A different kind of experiment

Much of our work involves helping airline clients run high-stakes experiments where the units are routes and markets, not users or sessions. Think pricing tests across 40 routes or network interventions across 30 markets. Retail store tests and geo-experiments share the same structure: the units are few, heterogeneous, and directly decision-relevant, because they are the actual stores, regions, or routes you operate, not a random sample drawn from a larger pool.

This is not simply a small sample size issue. The more interesting question is this: where does uncertainty actually come from when your units are the whole population you care about?

Rethinking where uncertainty comes from

In large-scale digital experimentation, uncertainty is typically framed as coming from sampling. But when your units are routes, stores, or regions, a more natural source of uncertainty is the assignment itself, meaning which units were allocated to treatment and which to control.

Imagine you randomise treatment across 30 routes. Those 30 routes are your object of interest. The key counter factual is not a hypothetical infinite population of routes. It is what the result would have looked like under other valid assignments of treatment across those same 30 routes.

When your units are routes, stores, or regions, a more natural source of uncertainty is the assignment itself, meaning which units were allocated to treatment and which to control.[SK1.1]

The logic of design-based inference

This is the foundation of design-based inference. In these settings, design and analysis are tightly linked. Your inference should reflect the assignment mechanism you actually used, rather than relying on large-sample approximations simply because the output looks familiar.

It is exactly why randomisation-based methods are so valuable in geo-experiments and other finite-population settings.
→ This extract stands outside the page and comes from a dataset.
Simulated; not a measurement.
{"formula": "CuSc2Se4", "space_group": "Fd-3m", "property": "plasma frequency and Fermi velocity", "method": {"name": "r²SCAN", "program": "The DFT code and BoltzTraP2 26.3.1", "known_error": "In our tests on 28 metals, its plasma frequencies missed the measured ones by 13% in the median and were mostly too high, most of all in the magnets Fe and FeSn, at 1.7 and 2.6 times the measured."}, "notes": ["BoltzTraP2 interpolated the bands from 72 irreducible k-points. The sums over the Fermi surface are at 300 K, without spin–orbit coupling. The plasma frequency is Drude's, unscreened. All electrons are taken to have one mean free path λ, which isn't calculated. Correlations that make electrons heavier are left out."], "structure": {"origin_choice": 2, "cell": {"a": 10.884}, "sites": [["Cu", "8a", 0.125, 0.125, 0.125], ["Sc", "16d", 0.5, 0.5, 0.5], ["Se", "32e", 0.2526, 0.2526, 0.2526]], "relaxed_in": "r²SCAN", "starting_structure": "a calculated one from the Open Quantum Materials Database"}, "values": {"plasma_frequency_eV": 2.69, "rms_fermi_velocity_1e5_m_per_s": 4.07, "resistivity_times_mean_free_path_1e-16_ohm_m2": 29.2}, "ground_state": {"method": "r²SCAN", "program": "dft", "energy_above_hull_meV_per_atom": 51, "magnetic_order": "none"}, "notes_on_the_results": {"notes": ["On their own k-mesh, these sums have 0.38 states per eV and atom at the Fermi level."]}, "run_times": {"this_property": ["r²SCAN single point with band energies, 2 runs (14 atoms, 5×5×5 k-mesh): 13 s (bands at 16 k-points) and 18 s (bands at 35 k-points) on 4 vCPUs (AMD EPYC).", "r²SCAN single point with band energies, 3 runs (14 atoms, 5×5×5 k-mesh): from 10 s (bands at 72 k-points) to 47 s (bands at 320 k-points) on 16 vCPUs, summing to 82 s.", "BoltzTraP2, band interpolation and Boltzmann transport, 3 runs (14 atoms, 5 bands): from 2 s (16 irreducible k-points) to 2 s (72 irreducible k-points) on 4 vCPUs (Intel Xeon), summing to 6 s.", "Together these used 24 vCPU-minutes."]}}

Instead of defaulting to asymptotic formulas, you can evaluate your observed statistic against the distribution implied by your experiment's actual assignment rule.

The role of heterogeneity

Heterogeneity adds another layer to consider. Routes, stores, and regions are genuinely different from one another, which makes uncertainty harder to characterise. Standard off-the-shelf formulas can be less reliable here than is sometimes assumed.

This does not mean standard tools have no place. They remain useful, and often a sensible starting point. The opportunity is to use them with a clear understanding of what your design actually supports.

Routes, stores, and regions are genuinely different from one another, which makes uncertainty harder to characterise. Standard off-the-shelf formulas can be less reliable here than is sometimes assumed.[SK2.1]

A well-established approach, worth revisiting

Design-based inference is not new. It is well established in econometrics, biostatistics, and experimental design. In business circles, where the conversation is often shaped by large-scale A/B testing, it tends to receive less attention than it deserves in the contexts where it fits best.

When this approach fits best

When your units are a finite set, cities, stores, routes, or enterprise accounts, rather than a sample of millions of users, design-based inference is a natural starting point. It aligns your analysis with the way your experiment was actually run, and gives you a clearer, more honest picture of what your results can tell you.

For teams making high-stakes decisions in finite-population settings, that clarity is worth the shift in perspective. The math isn't harder. The mindset is just different: you're no longer estimating what would happen in a hypothetical population, you're measuring what did happen in the one you have.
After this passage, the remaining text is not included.